Communicate, Collaborate, and get Creative is something we have been preaching at The Mastermind Century Group since its inception over three years ago.  2015 will be our year of collaboration.

Collaborate: To work jointly on an activity, especially to produce or create something sounds like a positive goal.

But how do we start?  

When we are standing flat-footed in January and we are looking at our organization knowing collaboration will help in every endeavor, where do we begin?  To start with, let’s accept every new idea that’s offered.  Sounds crazy huh?  But, think about it. A NO is such a dead end, but a YES leads to possibilities.

Make others look good

Next, make others look good.  Collaboration is difficult because we have such a hard time moving the spotlight off us.  So many organizations have a “me-centric” attitude and culture.  In this ME world, we need freedom: freedom to promote others.  This freedom is totally trust-based as we have to know everyone promotes their coworkers because they know their coworkers will reciprocate.

In order to collaborate, we have to trust and we have to be transparent.  The attitude must be this:  “Here’s my idea.  What do you have that can make it better?”

Collaborate or Die 

I recently read that Google took the phrase “collaborate or perish” as a key theme of the company.  But if you Google the phrase, anything but Google comes up.  It appears to be a widely accepted truth.

Companies are flattening organizations on a global scale. Firms are dismantling hierarchies in an attempt to build more collaborative organizations—organizations that rely on reciprocal relationships.

86% of executives acknowledge that collaboration is the key to innovation.

The value of collaboration appears to be recognized everywhere, so why is it so difficult?

The world is more connected than ever, and this connectivity adds to the complexity and the confusion we all face.  There is no way any one person can possibly hold answers to every problem.  This is why diversity is so important.  Resolving complex problems requires a diverse team of creative people, and those who can master the art of collaboration win!

Where do I learn Collaboration? 

Where do we learn to collaborate?  As a leader who runs a college, I can tell you that we don’t teach it is school.  The status quo approach to learning it DO YOUR OWN WORK!  Yes we are trying to bust through the status quo, but it demands that we turn to non-conventional entities to teach and improve our collaboration skills.

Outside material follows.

cesium fluorosulfonate (P21/c, No. 14) was studied in ML-r²SCAN (remark: without LO-TO splitting), where its maximum zone-center phonon frequency (no LO-TO splitting) equals 1301 cm⁻¹. The (001) surface of Na2SrC3 (I4/mmm) (from the bulk band edges) was studied in ML-r²SCAN, where its ionization energy equals 2.69 eV. Within ML-r2SCAN with hybrid band edges, a-Al0.8Si0.2O0.64N0.64 on top of 4H-SiC (remark: a learned potential made the glass; this method failed a lab check) is found to have a conduction band discontinuity (Al0.8Si0.2O0.64N0.64 minus 4H-SiC) of 0.82 eV. Within ML-r²SCAN, ZrTaSi2PS (P4/nmm, No. 129) (remark: without LO-TO splitting) is found to have a maximum zone-center phonon frequency (no LO-TO splitting) of 423 cm⁻¹. Within ML-PBEsol + SOC, Zr3Al2Ge2 (Immm, No. 71) is found to have a ρ(300 K) of 32.8 μΩ·cm. an InP/Al0.125Ga0.875As0.1875Sb0.8125 heterostructure, coherently strained to (001)-oriented InAs0.9375P0.0625 was studied in ML-HSE06 + SOC (remark: this method failed a lab check), where its conduction band step from InP to Al0.125Ga0.875As0.1875Sb0.8125 equals 0.35 eV. Mg vacancy (v_Mg) diffusion in Y2Mg3Zn2 (C2/m, No. 12) (path: the easiest) was studied in ML-r2SCAN on a learned potential's paths, where its E_mig equals 0.47 eV. A Fe-on-Zn substitution (FeZn) in Zn(NH3)CO3 (Pna21, No. 33) was studied in ML-HSE (remark: further charges may be stable), where its acceptor level (0/−1) above E_v equals 5.33 eV. Within ML-HSE, Hg3As4O12Br2 (P-1, No. 2) is found to have an electronic contribution to the dielectric constant of 3.64. Pb2Bi2O7 (Cc, No. 9) was studied in ML-r²SCAN, where its electronic contribution to the dielectric constant equals 6.86. Within ML-HSE, a bismuthyl iodide(001) slab (P4/nmm, No. 129) (from the bulk band edges) is found to have an ionization energy of 6.82 eV. A C-on-O substitution (CO) in Ca2MgO3 (P-3m1, No. 164) was studied in ML-r2SCAN with HSE06 band edges (remark: further charges may be stable), where its donor level (+1/0) above E_v equals 2.28 eV.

Further, functioning in a collaborative environment is tough!   There can be no #1, no MVP. Leaders MUST check their egos at the door.  So many times we default to a one person team, but a one person team simply can not compete against these diverse collaborative entities.  Ideas developed in stove-piped institutions can not stand up to collaborative thinking.

There is POWER in filtering and processing problems through a creative, talented, diverse group.

So as we move deeper into 2015—take a look at your organization.  My hunch is there is just enough dysfunctionality and diversity in there to to generate tension.  The tension is good—it’s creative tension and it’s necessary for innovation.  Let’s build off that and try to build a collaborative culture that sends a message that our mission is truly a shared responsibility.

Collaboration connects leaders that truly want to destroy the status quo.  Remember irrelevance is what happens when we stop while the rest of the world keeps moving.  SO in 2015—collaborate, keep moving, and lets destroy the status quo.

__________________________________

Harvard’s Kennedy School offers their eight key ingredients to effective collaboration:

  1. Have a vision of what you want to accomplish.
  2. “Right-size” the way forward.  Don’t bite off more than you can chew.
  3. Create a platform that collaborators can use to share knowledge and assets, and gives anyone the opportunity to be a leader.
  4. Make participation worthwhile for everyone.
  5. Have the right people with you—those who are very effective.
  6. Deliver on promised performance.
  7. Mind your political support.
  8. Have passion for your undertaking.